Only one stretch of the records below should be repeated. It starts with the line containing "trigonal Al1 Ga5" and goes on through the line containing "tetragonal C2 Hf1", exactly as written.

*** Opening of Records supplied ***

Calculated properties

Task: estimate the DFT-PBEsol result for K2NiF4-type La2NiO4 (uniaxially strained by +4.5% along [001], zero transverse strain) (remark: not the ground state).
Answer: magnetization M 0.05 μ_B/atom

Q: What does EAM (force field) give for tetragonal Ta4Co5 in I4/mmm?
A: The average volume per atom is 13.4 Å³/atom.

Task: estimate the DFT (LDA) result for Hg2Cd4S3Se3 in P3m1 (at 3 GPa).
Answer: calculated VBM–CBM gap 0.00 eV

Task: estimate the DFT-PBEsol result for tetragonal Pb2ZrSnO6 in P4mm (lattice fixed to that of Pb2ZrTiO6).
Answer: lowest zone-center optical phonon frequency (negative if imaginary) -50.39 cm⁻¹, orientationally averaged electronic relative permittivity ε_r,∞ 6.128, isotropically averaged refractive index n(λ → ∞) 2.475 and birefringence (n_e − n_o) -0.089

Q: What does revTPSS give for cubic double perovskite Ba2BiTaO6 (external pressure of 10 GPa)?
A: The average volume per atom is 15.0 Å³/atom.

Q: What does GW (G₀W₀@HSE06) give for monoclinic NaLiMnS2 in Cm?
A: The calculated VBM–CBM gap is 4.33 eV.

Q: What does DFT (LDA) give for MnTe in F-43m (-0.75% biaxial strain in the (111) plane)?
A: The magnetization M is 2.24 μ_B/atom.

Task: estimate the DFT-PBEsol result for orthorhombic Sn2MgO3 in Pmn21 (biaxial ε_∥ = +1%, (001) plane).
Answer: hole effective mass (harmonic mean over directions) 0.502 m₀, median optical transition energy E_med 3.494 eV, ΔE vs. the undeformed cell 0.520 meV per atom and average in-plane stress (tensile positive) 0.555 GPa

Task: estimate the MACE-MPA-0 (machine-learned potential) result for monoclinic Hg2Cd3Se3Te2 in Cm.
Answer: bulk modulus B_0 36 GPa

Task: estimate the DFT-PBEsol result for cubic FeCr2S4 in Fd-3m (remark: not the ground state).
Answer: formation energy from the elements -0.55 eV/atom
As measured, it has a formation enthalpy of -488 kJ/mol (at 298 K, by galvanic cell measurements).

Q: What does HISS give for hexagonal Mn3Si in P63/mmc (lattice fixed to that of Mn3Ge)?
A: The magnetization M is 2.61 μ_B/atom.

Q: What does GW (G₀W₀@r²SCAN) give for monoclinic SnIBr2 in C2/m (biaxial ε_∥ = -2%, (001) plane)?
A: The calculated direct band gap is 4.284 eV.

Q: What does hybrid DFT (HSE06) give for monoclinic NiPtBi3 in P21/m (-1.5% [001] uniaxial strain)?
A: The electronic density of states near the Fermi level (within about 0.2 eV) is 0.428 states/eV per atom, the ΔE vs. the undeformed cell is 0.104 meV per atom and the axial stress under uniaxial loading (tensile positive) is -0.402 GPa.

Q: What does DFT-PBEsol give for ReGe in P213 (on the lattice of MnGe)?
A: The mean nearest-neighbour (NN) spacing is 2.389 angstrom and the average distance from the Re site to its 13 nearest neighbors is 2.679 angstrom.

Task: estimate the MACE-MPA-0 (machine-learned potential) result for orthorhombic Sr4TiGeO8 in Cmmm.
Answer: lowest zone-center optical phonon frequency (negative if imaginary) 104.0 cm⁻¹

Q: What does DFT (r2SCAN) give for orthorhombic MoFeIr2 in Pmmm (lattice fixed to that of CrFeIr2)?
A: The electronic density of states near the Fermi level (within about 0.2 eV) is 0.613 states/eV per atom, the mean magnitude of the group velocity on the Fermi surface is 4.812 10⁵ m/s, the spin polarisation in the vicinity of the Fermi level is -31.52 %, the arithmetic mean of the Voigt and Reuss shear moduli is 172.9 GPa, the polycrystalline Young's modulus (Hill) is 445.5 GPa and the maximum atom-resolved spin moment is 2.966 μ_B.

*** Close of Records supplied ***
*** Opening of Records supplied ***

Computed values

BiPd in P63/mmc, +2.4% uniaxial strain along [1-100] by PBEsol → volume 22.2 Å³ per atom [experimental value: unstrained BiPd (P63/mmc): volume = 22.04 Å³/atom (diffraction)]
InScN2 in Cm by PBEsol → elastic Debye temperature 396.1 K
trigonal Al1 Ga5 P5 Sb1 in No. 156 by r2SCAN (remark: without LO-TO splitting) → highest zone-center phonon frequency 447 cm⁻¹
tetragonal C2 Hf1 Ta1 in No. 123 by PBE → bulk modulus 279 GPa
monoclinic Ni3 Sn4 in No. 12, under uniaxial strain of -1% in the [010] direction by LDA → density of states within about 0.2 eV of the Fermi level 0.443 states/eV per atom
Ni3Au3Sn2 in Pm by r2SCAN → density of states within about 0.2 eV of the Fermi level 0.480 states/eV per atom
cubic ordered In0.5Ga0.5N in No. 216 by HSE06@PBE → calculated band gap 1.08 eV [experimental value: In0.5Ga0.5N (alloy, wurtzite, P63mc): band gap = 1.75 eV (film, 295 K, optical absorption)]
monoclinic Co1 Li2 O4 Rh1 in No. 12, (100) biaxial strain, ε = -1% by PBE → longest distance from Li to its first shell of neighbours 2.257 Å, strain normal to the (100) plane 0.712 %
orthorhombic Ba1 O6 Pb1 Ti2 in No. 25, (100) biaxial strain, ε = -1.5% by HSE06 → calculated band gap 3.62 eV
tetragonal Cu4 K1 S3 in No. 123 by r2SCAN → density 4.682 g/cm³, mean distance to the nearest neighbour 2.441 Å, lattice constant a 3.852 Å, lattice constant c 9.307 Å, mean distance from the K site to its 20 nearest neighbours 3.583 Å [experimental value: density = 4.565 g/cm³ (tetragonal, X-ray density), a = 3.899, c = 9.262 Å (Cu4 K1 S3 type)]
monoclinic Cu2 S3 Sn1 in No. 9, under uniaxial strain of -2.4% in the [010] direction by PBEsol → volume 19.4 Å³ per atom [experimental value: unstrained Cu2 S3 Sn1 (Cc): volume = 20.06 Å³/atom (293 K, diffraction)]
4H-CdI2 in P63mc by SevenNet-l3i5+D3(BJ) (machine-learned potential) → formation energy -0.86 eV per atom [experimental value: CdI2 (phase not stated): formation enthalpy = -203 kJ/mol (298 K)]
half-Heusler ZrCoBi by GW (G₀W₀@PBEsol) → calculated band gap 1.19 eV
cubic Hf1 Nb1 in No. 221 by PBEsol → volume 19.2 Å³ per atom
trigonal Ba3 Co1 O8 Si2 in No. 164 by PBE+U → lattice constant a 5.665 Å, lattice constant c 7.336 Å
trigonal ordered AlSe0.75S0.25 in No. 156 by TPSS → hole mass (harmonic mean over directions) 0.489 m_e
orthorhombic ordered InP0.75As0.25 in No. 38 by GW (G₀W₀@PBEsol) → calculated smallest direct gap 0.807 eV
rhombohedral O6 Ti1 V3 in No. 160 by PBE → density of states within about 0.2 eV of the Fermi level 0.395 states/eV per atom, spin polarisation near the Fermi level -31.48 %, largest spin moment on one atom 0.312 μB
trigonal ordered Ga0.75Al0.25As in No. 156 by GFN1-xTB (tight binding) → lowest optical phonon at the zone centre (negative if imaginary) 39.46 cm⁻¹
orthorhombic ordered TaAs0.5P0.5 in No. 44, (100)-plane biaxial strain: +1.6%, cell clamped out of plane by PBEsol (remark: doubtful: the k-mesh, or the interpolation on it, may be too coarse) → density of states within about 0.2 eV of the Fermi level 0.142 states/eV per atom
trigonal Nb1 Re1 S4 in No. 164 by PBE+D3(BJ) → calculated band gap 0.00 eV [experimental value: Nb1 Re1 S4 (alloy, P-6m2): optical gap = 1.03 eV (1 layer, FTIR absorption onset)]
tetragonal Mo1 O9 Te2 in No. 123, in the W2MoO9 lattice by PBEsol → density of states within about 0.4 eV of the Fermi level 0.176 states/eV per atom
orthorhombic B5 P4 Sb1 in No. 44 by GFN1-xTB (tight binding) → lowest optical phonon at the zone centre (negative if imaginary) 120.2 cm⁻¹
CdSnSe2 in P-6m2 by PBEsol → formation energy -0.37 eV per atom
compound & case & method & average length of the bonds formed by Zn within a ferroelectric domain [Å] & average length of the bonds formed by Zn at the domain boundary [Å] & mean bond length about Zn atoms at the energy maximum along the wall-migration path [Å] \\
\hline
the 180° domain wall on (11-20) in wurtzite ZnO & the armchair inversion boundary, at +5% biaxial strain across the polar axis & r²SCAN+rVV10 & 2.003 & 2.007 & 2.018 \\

*** Close of Records supplied ***
*** Opening of Records supplied ***

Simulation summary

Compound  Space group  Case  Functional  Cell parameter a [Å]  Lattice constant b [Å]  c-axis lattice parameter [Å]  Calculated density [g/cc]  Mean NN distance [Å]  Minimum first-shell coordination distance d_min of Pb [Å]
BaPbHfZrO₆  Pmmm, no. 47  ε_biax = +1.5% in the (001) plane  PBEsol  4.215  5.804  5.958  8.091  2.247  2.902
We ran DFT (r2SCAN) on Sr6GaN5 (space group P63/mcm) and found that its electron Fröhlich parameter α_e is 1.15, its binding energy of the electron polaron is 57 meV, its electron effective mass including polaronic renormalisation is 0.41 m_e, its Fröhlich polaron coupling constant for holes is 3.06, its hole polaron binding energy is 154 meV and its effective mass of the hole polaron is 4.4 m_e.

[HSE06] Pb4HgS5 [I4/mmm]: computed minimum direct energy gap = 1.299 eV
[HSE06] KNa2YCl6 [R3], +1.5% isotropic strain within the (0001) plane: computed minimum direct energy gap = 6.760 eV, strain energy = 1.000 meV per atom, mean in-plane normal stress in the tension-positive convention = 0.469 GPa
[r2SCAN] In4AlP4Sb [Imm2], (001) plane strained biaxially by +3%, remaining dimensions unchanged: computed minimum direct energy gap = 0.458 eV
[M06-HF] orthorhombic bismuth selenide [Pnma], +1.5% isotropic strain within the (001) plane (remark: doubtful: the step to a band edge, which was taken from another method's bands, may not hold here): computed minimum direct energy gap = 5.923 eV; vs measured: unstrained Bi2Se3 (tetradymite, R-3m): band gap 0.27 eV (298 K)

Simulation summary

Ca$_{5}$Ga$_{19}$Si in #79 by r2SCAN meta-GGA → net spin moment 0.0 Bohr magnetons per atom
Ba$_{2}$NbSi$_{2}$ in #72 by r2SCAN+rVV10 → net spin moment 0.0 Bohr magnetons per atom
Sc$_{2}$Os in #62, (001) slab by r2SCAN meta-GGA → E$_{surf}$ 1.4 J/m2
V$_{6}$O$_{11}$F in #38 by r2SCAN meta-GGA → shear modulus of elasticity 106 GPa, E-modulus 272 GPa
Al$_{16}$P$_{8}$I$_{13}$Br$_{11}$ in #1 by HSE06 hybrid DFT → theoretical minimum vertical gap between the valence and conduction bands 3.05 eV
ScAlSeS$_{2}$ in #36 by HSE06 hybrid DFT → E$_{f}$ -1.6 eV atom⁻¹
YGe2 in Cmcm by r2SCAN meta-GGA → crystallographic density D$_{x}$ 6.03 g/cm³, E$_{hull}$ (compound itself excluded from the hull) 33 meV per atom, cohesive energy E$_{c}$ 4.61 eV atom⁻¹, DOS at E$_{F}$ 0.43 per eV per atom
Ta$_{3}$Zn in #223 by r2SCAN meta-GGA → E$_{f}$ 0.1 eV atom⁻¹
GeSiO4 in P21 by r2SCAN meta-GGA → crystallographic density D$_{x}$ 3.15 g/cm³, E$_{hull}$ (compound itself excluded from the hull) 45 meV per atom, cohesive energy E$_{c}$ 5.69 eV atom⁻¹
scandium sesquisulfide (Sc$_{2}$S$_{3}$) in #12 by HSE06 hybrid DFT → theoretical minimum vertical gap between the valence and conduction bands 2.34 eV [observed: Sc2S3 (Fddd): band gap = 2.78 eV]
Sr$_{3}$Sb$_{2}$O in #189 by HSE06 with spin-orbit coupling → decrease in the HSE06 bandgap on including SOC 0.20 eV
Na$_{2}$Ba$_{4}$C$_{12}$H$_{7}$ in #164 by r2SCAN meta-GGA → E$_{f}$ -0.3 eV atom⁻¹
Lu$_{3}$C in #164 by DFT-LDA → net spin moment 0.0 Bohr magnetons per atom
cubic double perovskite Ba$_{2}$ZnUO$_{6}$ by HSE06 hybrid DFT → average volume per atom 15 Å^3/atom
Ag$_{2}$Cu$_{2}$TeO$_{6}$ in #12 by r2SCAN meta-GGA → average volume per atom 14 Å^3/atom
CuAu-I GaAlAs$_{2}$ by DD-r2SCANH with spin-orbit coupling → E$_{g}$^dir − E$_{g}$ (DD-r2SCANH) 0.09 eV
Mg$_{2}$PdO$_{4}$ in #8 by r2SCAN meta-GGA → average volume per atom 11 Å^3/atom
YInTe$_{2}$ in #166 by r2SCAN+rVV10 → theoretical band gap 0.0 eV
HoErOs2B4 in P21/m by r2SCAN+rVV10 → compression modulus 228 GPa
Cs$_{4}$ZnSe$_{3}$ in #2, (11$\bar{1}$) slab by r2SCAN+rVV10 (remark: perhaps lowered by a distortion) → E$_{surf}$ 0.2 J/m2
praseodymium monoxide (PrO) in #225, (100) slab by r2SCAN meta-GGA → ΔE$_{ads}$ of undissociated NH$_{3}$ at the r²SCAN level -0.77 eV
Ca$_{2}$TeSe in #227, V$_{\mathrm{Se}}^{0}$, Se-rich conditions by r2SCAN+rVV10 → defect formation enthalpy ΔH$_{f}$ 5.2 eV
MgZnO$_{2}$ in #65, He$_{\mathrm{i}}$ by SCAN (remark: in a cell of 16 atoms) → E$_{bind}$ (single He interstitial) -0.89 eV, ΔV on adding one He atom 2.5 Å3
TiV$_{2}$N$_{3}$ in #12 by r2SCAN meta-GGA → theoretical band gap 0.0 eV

*** Close of Records supplied ***

= Problem solution =
trigonal Al1 Ga5 P5 Sb1 in No. 156 by r2SCAN (remark: without LO-TO splitting) → highest zone-center phonon frequency 447 cm⁻¹
tetragonal C2 Hf1 Ta1 in No. 123 by PBE → bulk modulus 279 GPa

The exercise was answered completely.